#### WHAT IS NEEDED
Copy out each line of the data that includes the string "magnetic".

(Records from a data collection)
Au<sub>5</sub>Cu<sub>5</sub>La<sub>2</sub> in No. 47 / r²SCAN / permittivity at 633 nm (ε1) -3.9 / permittivity at 633 nm (ε2) 8.9
B<sub>2</sub>N<sub>4</sub>Nd<sub>3</sub> in No. 71 / r²SCAN / mean interband ε2 from 800 to 2500 nm 2.9
CaN<sub>4</sub>Y<sub>2</sub>Zr in No. 10 / r²SCAN / elastic constant (C46) -2.9 GPa
CoCsPu<sub>2</sub>S<sub>4</sub> in No. 63 / r²SCAN / formation energy -1.71 eV per atom
(NH4)2MgF4 in P21/c / r2SCAN+rVV10 / energy above hull 0.0 meV/atom / cohesive energy 3.79 eV/atom / density 2.06 g/cm³
C<sub>7</sub>H<sub>6</sub>Cl<sub>2</sub>O<sub>3</sub>S in No. 2 / r2SCAN+rVV10 / hole mass (at 19° from [10−1]) 4.3 m_e / hole mass (at 10° from [101]) 6.5 m_e
Nd7Co6Al7 in P4/mbm / r²SCAN / states at the Fermi level 0.43 per eV per atom
InNi<sub>5</sub> in No. 65 / r²SCAN / magnetic moment 0.41 μB per atom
Simulation summary

Formula  Space group  Case  Method  Remark  Result
ordered In0.25Ga0.75Te  No. 186  neutral V_Te, Te-rich conditions  r2SCAN+rVV10  -  formation energy 1.6 eV
(010) NaTl7Ti8W8O40F8 surface  No. 8  -  DFT-r2SCAN  perhaps lowered by a distortion  E_surf 0.7 J m-2
Hf3SnO8  No. 3  -  derived from a search for surface states (r2SCAN)  -  semilocal Eg(surface)/Eg(bulk) 77 %
ScRh16Pt7  No. 8  -  DFT-r2SCAN  -  total magnetic moment per atom 0.0 μB per atom
Ti2TcCo  No. 225  -  DFT-r2SCAN  -  K0 189 GPa
CdIn4Sb4Se  No. 160  -  DFT-HSE06  -  calculated band gap 0.2 eV
K2Cu4S3  No. 12  -  DFT-r2SCAN  -  volume per atom 19 A^3/atom
(001) CoCu3Al4 surface  No. 123  -  DFT-r2SCAN  -  E_surf 1.4 J m-2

First-principles data

Q: What does HSE06 fit to orders, Monte Carlo give for GdIBr (space group P63mc) (transition: either)?
A: The ordering temperature by the fit to orders in HSE06 is 349 K.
Calculated properties

SiH4 [I-43m], -2.4% biaxial strain in the (111) plane, other dimensions held | MACE-MPA-0+D3(BJ) (machine-learned potential) | elastic strain energy: 1.150 meV/atom | mean in-plane stress (negative in compression): -0.680 GPa
C$_{18}$H$_{12}$ClN$_3$O$_3$ [P$\bar{1}$, No. 2], at 2 gigapascals | HSE06+D3(BJ) (remark: doubtful: the cell isn't fully relaxed) | calculated E$_{gap}$: 3.01 eV
Rb$_2$SrCdAs$_2$ [P$\bar{4}$m2, No. 115] | PET-OMAD-S (machine-learned potential) | lowest ω$_{opt}$(Γ) (< 0 if imaginary): 55.16 1/cm
Hf$_2$Ir$_2$CoNiAl$_2$ [P$\bar{4}$m2, No. 115] | DFT-r2SCAN | a-axis lattice constant: 4.368 Å | c: 6.200 Å | mass density: 12.81 g/cc | mean nearest-neighbor separation: 2.674 Å | shortest Ni–neighbor distance in the first coordination shell: 2.676 Å | distance from nickel to the furthest atom in its first coordination sphere: 2.686 Å
AgFe$_2$SbTe$_4$ [Aem2, No. 39], +2.4% (001) biaxial strain | DFT-HSE06 | magnetization M: 0.00 μB/atom
MgGa2SSe3 [P1] | DFT-PBEsol | calculated E$_{gap}$: 1.97 eV
MgNi$_2$Te$_3$ [P6$_3$22, No. 182], -1.6% (0001) biaxial strain | DFT-r2SCAN | near-Fermi-level density of states (DOS, window half-width ≈ 0.4 eV): 0.582 states/eV per atom | elastic strain energy: 3.649 meV/atom | mean in-plane stress (negative in compression): -1.649 GPa
K$_3$ClBr$_2$ [P$\bar{3}$m1, No. 164] | SOGGA11-X | calculated direct band gap: 7.013 eV
CrNi$_3$ [R$\bar{3}$m, No. 166] | DFT-PBEsol | magnetization M: 0.51 μB/atom
LiClF [I4/mmm, No. 139] | DFT-HSE06 | calculated direct band gap: 3.025 eV
Na5HF4 [C2/m], +1% biaxial strain in the (010) plane | DFT (LDA) | calculated E$_{gap}$: 3.73 eV
PtSn$_4$ [Ccce, No. 68] | DFT-PBEsol | volume per atom: 23.4 Å³/atom [experiment: volume = 23.39 Å³/atom (diffraction)]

#### WRITTEN SOLUTION
InNi<sub>5</sub> in No. 65 / r²SCAN / magnetic moment 0.41 μB per atom
ScRh16Pt7  No. 8  -  DFT-r2SCAN  -  total magnetic moment per atom 0.0 μB per atom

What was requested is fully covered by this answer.